### TO DO
According to the passage about the Church Universal and Triumphant and the Yellowstone bison, what creek did church officials receive a fine for spilling diesel fuel into?
***** SUPPLIED PASSAGE *****
In response, Gov. Brian Schweitzer and Yellowstone National Park Superintendent Suzanne Lewis decided to throw some more money at the problem.
The cash landed in the hands of the followers of K19 of the Cosmic Secret Service, one of a handful of “ascended masters” to which CUT adherents subscribe.
It’s a bit surprising that CUT – never in the running for neighbor-of-the-year -- would be so handsomely rewarded for doing so little. Since CUT’s arrival in Park County in the mid 1980s, church officials have been convicted on gun charges and fined for spilling diesel fuel into Mol Heron Creek. The church even threatened to tap into Yellowstone’s thermal aquifer.
But the cult has a history of dodging bullets and landing on its feet. When wildfires in the park threatened the Royal Teton Ranch in 1988, church members gathered en masse to chant, and lo and behold the flames changed direction.
Now for millions of dollars, the church has agreed to let a handful of bison graze on CUT land until April 15 when they would be hazed back inside the park.
What difference such a paltry gesture will make is hard to imagine. About 2,300 bison remain in the park and they are calving this month. Providing refuge for 25 of them won’t end the slaughter or the perceived threat of brucellosis.
Ten years ago the feds had a chance to buy the church’s grazing rights but didn’t because the $2.7 million price tag was too high.
That was the right decision then and would have been the right decision today.
Instead, the Church Universal and Triumphant won the lottery.
And the bison management plan remains an increasingly expensive mess.
***** PROVIDED INFORMATION *****
Relaxed structures from a DFT study of Ni(iPr-dad)2 adsorbed on Ni/Si-terminated NiSi(111)

They can include metastable forms and reference structures, such as a clean host or a free molecule. Learned potentials proposed many of the starting structures, and made any amorphous part.

A slab (C16H32N4Ni57Si64), relaxed in rev-vdW-DF2 with the first 68 atoms held:
173
Lattice="12.7812 0 0 -2.3901 12.0786 0 0 0 30" pbc="T T F"
Si 12.391 1.375 6
Si 5.402 4.395 6
Si 11.195 7.415 6
Si 4.207 10.434 6
Ni 7.761 0.351 6.214
Ni 0.773 3.371 6.214
Ni 6.566 6.391 6.214
Ni -0.422 9.41 6.214
Si 2.795 2.331 6.349
Si 8.588 5.351 6.349
Si 1.6 8.37 6.349
Si 7.393 11.39 6.349
Si 8.068 2.721 6.425
Si 1.08 5.741 6.425
Si 6.873 8.76 6.425
Si -0.115 11.78 6.425
Ni 10.09 1.681 6.56
Ni 3.102 4.701 6.56
Ni 8.895 7.721 6.56
Ni 1.907 10.74 6.56
Si 5.46 0.657 6.774
Si 11.253 3.677 6.774
Si 4.265 6.697 6.774
Si 10.058 9.716 6.774
Ni 4.741 2.824 7.511
Ni 10.534 5.844 7.511
Ni 3.546 8.863 7.511
Ni 9.339 11.883 7.511
Ni 1.213 1.257 7.78
Ni 7.007 4.277 7.78
Ni 0.018 7.296 7.78
Ni 5.811 10.316 7.78
Si 7.483 0.404 8.517
Si 0.494 3.424 8.517
Si 6.288 6.443 8.517
Si -0.701 9.463 8.517
Ni 8.646 2.4 8.731
Ni 1.658 5.42 8.731
Ni 7.451 8.439 8.731
Ni 0.463 11.459 8.731
Si 10.668 1.36 8.866
Si 3.16 1.75 8.942
Si 3.68 4.379 8.866
Si 8.953 4.77 8.942
Si 9.473 7.399 8.866
Si 1.965 7.789 8.942
Si 2.485 10.419 8.866
Si 7.758 10.809 8.942
Ni 5.182 0.71 9.077
Ni 10.975 3.73 9.077
Ni 3.987 6.749 9.077
Ni 9.78 9.769 9.077
Si 6.345 2.706 9.291
Si -0.643 5.725 9.291
Si 5.15 8.745 9.291
Si -1.838 11.765 9.291
Ni -0.167 1.853 10.028
Ni 5.627 4.873 10.028
Ni -1.362 7.892 10.028
Ni 4.432 10.912 10.028
Ni 9.087 0.286 10.296
Ni 2.099 3.305 10.296
Ni 7.892 6.325 10.296
Ni 0.903 9.345 10.296
Si 8.368 2.453 11.033
Si 1.38 5.472 11.033
Si 7.173 8.492 11.033
Si 0.185 11.512 11.033
Ni 3.731 1.421 11.21
Ni 9.526 4.437 11.235
Ni 8.347 10.485 11.229
Ni 2.509 7.49 11.262
Si 5.751 0.371 11.408
Si 11.53 3.358 11.423
Si 4.527 6.416 11.406
Si 9.839 6.801 11.43
Si 10.367 9.447 11.379
Si 11.037 0.745 11.508
Si 4.024 3.8 11.487
Si 2.834 9.844 11.488
Ni 6.052 2.743 11.573
Ni -0.938 5.735 11.551
Ni 4.854 8.798 11.601
Ni -2.098 11.796 11.585
Si 1.441 1.745 11.765
Si 7.237 4.737 11.786
Si 6.063 10.778 11.786
Si 0.221 7.764 11.853
Ni 7.713 0.874 12.536
Ni 0.674 3.945 12.546
Ni 6.472 6.913 12.508
Ni -0.526 9.981 12.68
Ni 8.701 8.3 12.797
Ni 1.739 11.397 12.841
Ni 9.946 2.282 12.859
Ni 2.946 5.387 12.858
Si 3.395 1.394 13.579
Si 9.187 4.324 13.636
Ni 10.281 6.431 13.647
Si 8.112 10.408 13.619
Ni 4.521 3.483 13.71
Si 2.185 7.454 13.651
Ni 11.606 0.421 13.757
Si 10.643 8.746 13.817
Ni 3.262 9.531 13.755
Ni 1.044 1.746 13.934
Si 6.435 2.311 13.937
Si -0.537 5.402 13.914
Si 11.855 2.854 14.041
Ni 6.832 4.59 13.975
Si 4.922 5.863 14.009
Si 5.204 8.365 13.965
Ni 5.69 10.632 13.974
Si 3.75 11.873 13.95
Ni -0.137 7.712 14.129
Si -1.458 11.574 14.054
Si 9.344 0.46 14.249
Si 2.315 3.584 14.194
Si 8.051 6.503 14.197
Si 1.05 9.687 14.422
H 2.148 11.839 15.671
H 1.587 6.133 15.901
C -0.79 11.13 15.925
N 0.548 10.501 16.023
H 8.446 8.726 16.189
H 10.137 6.571 16.262
H 1.593 0.061 16.354
C -1.862 10.335 16.534
H 3.665 5.046 16.625
H 3.052 9.728 16.618
H 9.935 10.814 16.623
C 1.657 11.394 16.561
H 3.098 1.282 16.753
H 1.387 3.851 16.835
H 3.766 6.798 16.941
N -1.647 9.114 16.898
C 1.746 5.982 16.979
Ni 0.238 8.649 16.954
H -0.08 4.798 17.165
C 3.251 5.868 17.229
C 10.298 6.825 17.32
C 8.655 8.758 17.271
C 2.723 10.56 17.26
C 3.594 0.523 17.379
C 0.993 4.715 17.394
H 3.606 11.192 17.449
H 11.324 6.538 17.586
N 1.18 7.183 17.645
C 10.085 8.313 17.576
H 8.434 9.774 17.633
H 4.494 1.002 17.794
H 7.951 8.075 17.766
H 9.591 6.239 17.927
H 2.931 0.267 18.213
H 2.359 10.139 18.205
H 3.48 5.656 18.285
H 1.107 4.506 18.47
H 10.278 8.469 18.65
C 1.31 7.169 18.972
N 0.215 9.215 18.997
H -0.779 11.027 18.975
H 1.801 6.344 19.493
C 0.766 8.248 19.692
C -0.357 10.352 19.739
H 1.602 11.329 19.906
H 10.438 9.511 20.17
C 0.728 11.102 20.528
C -1.496 9.968 20.695
H 0.811 8.254 20.789
H 0.327 12.048 20.921
H -1.866 10.869 21.207
H 1.066 10.499 21.384
H -1.148 9.264 21.465

A slab (C16H32N4Ni57Si64, net moment 1 μB), relaxed in rev-vdW-DF2 with the first 68 atoms held:
173
Lattice="12.7812 0 0 -2.3901 12.0786 0 0 0 30" pbc="T T F"
Si 12.391 1.375 6
Si 5.402 4.395 6
Si 11.195 7.415 6
Si 4.207 10.434 6
Ni 7.761 0.351 6.214
Ni 0.773 3.371 6.214
Ni 6.566 6.391 6.214
Ni -0.422 9.41 6.214
Si 2.795 2.331 6.349
Si 8.588 5.351 6.349
Si 1.6 8.37 6.349
Si 7.393 11.39 6.349
Si 8.068 2.721 6.425
Si 1.08 5.741 6.425
Si 6.873 8.76 6.425
Si -0.115 11.78 6.425
Ni 10.09 1.681 6.56
Ni 3.102 4.701 6.56
Ni 8.895 7.721 6.56
Ni 1.907 10.74 6.56
Si 5.46 0.657 6.774
Si 11.253 3.677 6.774
Si 4.265 6.697 6.774
Si 10.058 9.716 6.774
Ni 4.741 2.824 7.511
Ni 10.534 5.844 7.511
Ni 3.546 8.863 7.511
Ni 9.339 11.883 7.511
Ni 1.213 1.257 7.78
Ni 7.007 4.277 7.78
Ni 0.018 7.296 7.78
Ni 5.811 10.316 7.78
Si 7.483 0.404 8.517
Si 0.494 3.424 8.517
Si 6.288 6.443 8.517
Si -0.701 9.463 8.517
Ni 8.646 2.4 8.731
Ni 1.658 5.42 8.731
Ni 7.451 8.439 8.731
Ni 0.463 11.459 8.731
Si 10.668 1.36 8.866
Si 3.16 1.75 8.942
Si 3.68 4.379 8.866
Si 8.953 4.77 8.942
Si 9.473 7.399 8.866
Si 1.965 7.789 8.942
Si 2.485 10.419 8.866
Si 7.758 10.809 8.942
Ni 5.182 0.71 9.077
Ni 10.975 3.73 9.077
Ni 3.987 6.749 9.077
Ni 9.78 9.769 9.077
Si 6.345 2.706 9.291
Si -0.643 5.725 9.291
Si 5.15 8.745 9.291
Si -1.838 11.765 9.291
Ni -0.167 1.853 10.028
Ni 5.627 4.873 10.028
Ni -1.362 7.892 10.028
Ni 4.432 10.912 10.028
Ni 9.087 0.286 10.296
Ni 2.099 3.305 10.296
Ni 7.892 6.325 10.296
Ni 0.903 9.345 10.296
Si 8.368 2.453 11.033
Si 1.38 5.472 11.033
Si 7.173 8.492 11.033
Si 0.185 11.512 11.033
Ni 3.724 1.422 11.217
Ni 9.518 4.442 11.228
Ni 8.341 10.478 11.223
Ni 2.513 7.487 11.272
Si 5.737 0.366 11.413
Si 11.527 3.369 11.414
Si 4.533 6.409 11.415
Si 10.38 9.446 11.387
Si 11.018 0.768 11.49
Si 4.024 3.796 11.49
Ni -0.954 5.742 11.541
Si 9.821 6.816 11.456
Si 2.833 9.849 11.475
Ni 6.049 2.744 11.573
Ni 4.854 8.787 11.582
Ni -2.124 11.805 11.573
Si 1.441 1.732 11.792
Si 7.233 4.739 11.791
Si 6.048 10.781 11.771
Si 0.217 7.762 11.852
Ni 7.69 0.886 12.523
Ni 0.681 3.922 12.543
Ni 6.49 6.915 12.524
Ni -0.476 9.982 12.65
Ni 8.721 8.354 12.827
Ni 9.928 2.327 12.852
Ni 2.944 5.364 12.866
Ni 1.757 11.397 12.874
Si 3.4 1.375 13.606
Si 9.211 4.382 13.631
Si 8.014 10.43 13.61
Ni 11.483 0.473 13.727
Ni 4.514 3.476 13.714
Ni 10.293 6.493 13.678
Si 2.201 7.43 13.658
Ni 3.334 9.506 13.706
Si 6.439 2.326 13.944
Si -0.523 5.424 13.876
Si 5.256 8.36 13.932
Si 10.667 8.862 13.87
Ni 5.661 10.648 13.949
Si -1.761 11.451 13.92
Ni 1.031 1.647 13.981
Si 11.866 2.86 14.018
Ni 6.85 4.609 13.984
Si 4.92 5.849 14.015
Si 3.733 11.893 13.975
Ni -0.12 7.746 14.134
Si 9.262 0.509 14.246
Si 2.294 3.534 14.229
Si 8.074 6.539 14.251
Si 1.187 9.669 14.395
H 4.318 0.001 16.043
H -0.54 11.314 15.962
C -0.201 8.577 16.084
H 3.094 5.518 16.243
H -1.237 8.9 16.242
N 0.786 9.681 16.227
H 4.215 10.561 16.432
H 0.662 4.558 16.636
H -0.574 6.522 16.693
C 0.148 7.346 16.742
C 0.181 10.962 16.735
H 6.59 9.975 16.792
C 1.242 12.039 16.902
H 8.063 0.312 16.975
H 3.149 0.946 16.988
H 5.527 8.611 17.218
C 3.158 5.673 17.331
N 1.289 7.233 17.366
H 3.83 6.525 17.517
C 5.821 9.633 17.501
C 4.617 10.581 17.46
C 0.824 4.772 17.706
H 6.537 0.603 17.846
H 3.596 4.769 17.781
Ni 2.129 8.905 17.774
H 1.837 11.854 17.809
C 5.023 12.018 17.783
C 1.769 5.952 17.909
H -1.391 10.031 17.964
C -0.596 10.788 18.033
H 1.268 3.871 18.153
H -0.157 4.934 18.179
N 3.554 10.032 18.316
H -1.072 11.746 18.29
H 6.254 9.607 18.515
H 7.985 0.015 18.721
H 0.092 10.507 18.842
H 1.895 6.11 18.993
C 3.567 10.324 19.607
H 0.257 7.47 19.723
N 1.761 8.885 19.716
H 4.298 11.003 20.05
C 2.595 9.657 20.387
C 0.791 8.072 20.475
H -0.813 9.562 20.526
H 2.316 6.579 20.968
C -0.243 8.929 21.215
C 1.496 7.124 21.456
H 2.567 9.757 21.476
H -0.951 8.276 21.746
H 0.779 6.392 21.855
H 0.243 9.577 21.961
H 1.919 7.68 22.306

A slab (C16H32N4Ni57Si64), relaxed in rev-vdW-DF2 with the first 68 atoms held:
173
Lattice="12.7812 0 0 -2.3901 12.0786 0 0 0 30" pbc="T T F"
Si 12.391 1.375 6
Si 5.402 4.395 6
Si 11.195 7.415 6
Si 4.207 10.434 6
Ni 7.761 0.351 6.214
Ni 0.773 3.371 6.214
Ni 6.566 6.391 6.214
Ni -0.422 9.41 6.214
Si 2.795 2.331 6.349
Si 8.588 5.351 6.349
Si 1.6 8.37 6.349
Si 7.393 11.39 6.349
Si 8.068 2.721 6.425
Si 1.08 5.741 6.425
Si 6.873 8.76 6.425
Si -0.115 11.78 6.425
Ni 10.09 1.681 6.56
Ni 3.102 4.701 6.56
Ni 8.895 7.721 6.56
Ni 1.907 10.74 6.56
Si 5.46 0.657 6.774
Si 11.253 3.677 6.774
Si 4.265 6.697 6.774
Si 10.058 9.716 6.774
Ni 4.741 2.824 7.511
Ni 10.534 5.844 7.511
Ni 3.546 8.863 7.511
Ni 9.339 11.883 7.511
Ni 1.213 1.257 7.78
Ni 7.007 4.277 7.78
Ni 0.018 7.296 7.78
Ni 5.811 10.316 7.78
Si 7.483 0.404 8.517
Si 0.494 3.424 8.517
Si 6.288 6.443 8.517
Si -0.701 9.463 8.517
Ni 8.646 2.4 8.731
Ni 1.658 5.42 8.731
Ni 7.451 8.439 8.731
Ni 0.463 11.459 8.731
Si 10.668 1.36 8.866
Si 3.16 1.75 8.942
Si 3.68 4.379 8.866
Si 8.953 4.77 8.942
Si 9.473 7.399 8.866
Si 1.965 7.789 8.942
Si 2.485 10.419 8.866
Si 7.758 10.809 8.942
Ni 5.182 0.71 9.077
Ni 10.975 3.73 9.077
Ni 3.987 6.749 9.077
Ni 9.78 9.769 9.077
Si 6.345 2.706 9.291
Si -0.643 5.725 9.291
Si 5.15 8.745 9.291
Si -1.838 11.765 9.291
Ni -0.167 1.853 10.028
Ni 5.627 4.873 10.028
Ni -1.362 7.892 10.028
Ni 4.432 10.912 10.028
Ni 9.087 0.286 10.296
Ni 2.099 3.305 10.296
Ni 7.892 6.325 10.296
Ni 0.903 9.345 10.296
Si 8.368 2.453 11.033
Si 1.38 5.472 11.033
Si 7.173 8.492 11.033
Si 0.185 11.512 11.033
Ni 3.726 1.422 11.226
Ni 2.539 7.46 11.221
Ni 8.321 10.48 11.22
Ni 9.517 4.463 11.257
Si 5.738 0.359 11.413
Si 11.527 3.382 11.419
Si 4.559 6.403 11.427
Si 10.34 9.429 11.409
Si 11.01 0.772 11.498
Si 4.027 3.793 11.481
Si 9.826 6.828 11.467
Si 2.837 9.825 11.489
Ni 6.048 2.74 11.569
Ni -0.939 5.766 11.578
Ni 4.862 8.777 11.577
Ni -2.135 11.804 11.574
Si 1.44 1.723 11.793
Si 7.229 4.739 11.765
Si 0.255 7.762 11.782
Si 6.033 10.785 11.795
Ni 7.68 0.889 12.538
Ni 0.695 3.902 12.533
Ni -0.494 9.946 12.529
Ni 6.488 6.938 12.61
Ni 2.937 5.341 12.85
Ni 9.931 2.337 12.867
Ni 8.743 8.379 12.851
Ni 1.75 11.386 12.85
Si 3.41 1.361 13.628
Si 9.182 4.4 13.648
Si 2.235 7.411 13.619
Si 8 10.441 13.608
Ni 11.493 0.46 13.732
Ni 4.498 3.469 13.712
Ni 10.308 6.49 13.696
Ni 3.312 9.526 13.725
Si 6.423 2.334 13.92
Ni 6.826 4.621 13.937
Si -0.552 5.347 13.923
Si 5.253 8.42 13.947
Si -1.752 11.388 13.937
Ni 1.05 1.596 13.986
Si 11.897 2.833 14.025
Si 4.873 5.843 13.998
Ni -0.135 7.632 13.967
Si 10.712 8.862 13.982
Ni 5.644 10.691 13.992
Si 3.698 11.901 14.017
Si 1.086 9.567 14.24
Si 9.27 0.529 14.264
Si 2.28 3.522 14.252
Si 8.111 6.602 14.275
H 8.5 9.305 15.874
H 6.723 7.436 16.134
H 9.641 3.027 16.338
C 7.683 6.9 16.299
H 6.732 4.885 16.384
H 1.227 6.021 16.639
H 7.099 2.731 16.732
H -0.836 7.401 16.674
C 7.536 5.526 16.77
H 10.764 9.325 16.914
C 8.609 9.047 16.951
H -0.189 5.048 17.107
N 8.643 7.586 17.063
H 1.229 8.564 17.126
H 6.443 9.182 17.326
H 9.835 10.78 17.337
C 9.761 3.085 17.432
C 0.468 5.872 17.423
C 9.888 9.688 17.469
H 7.329 10.706 17.506
N 8.432 5.12 17.617
C -0.33 7.165 17.627
H 10.659 3.68 17.652
C 7.386 9.62 17.683
H 9.908 2.063 17.814
C 7.266 2.891 17.81
C 0.587 8.334 17.991
C 8.52 3.719 18.07
H 6.365 3.363 18.233
Ni 9.585 6.529 18.245
H 0.01 9.237 18.235
H 7.384 1.9 18.271
H 0.978 5.577 18.354
H 10.03 9.463 18.538
N 11.38 6.93 18.613
H 1.246 8.094 18.839
H 7.476 9.44 18.766
H 8.694 3.771 19.158
C -1.09 6.898 19.907
H 7.6 5.442 20.079
N 9.507 6.226 20.092
H -0.09 7.127 20.278
H 7.431 7.873 20.503
C 10.63 6.51 20.741
C 8.274 5.895 20.823
C 7.607 7.176 21.334
H 9.041 3.997 21.584
H 10.712 6.452 21.829
H 6.642 6.943 21.806
C 8.498 4.881 21.948
H 8.247 7.676 22.077
H 7.527 4.553 22.346
H 9.067 5.315 22.784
*****
### RESULT OF THE TASK
Mol Heron Creek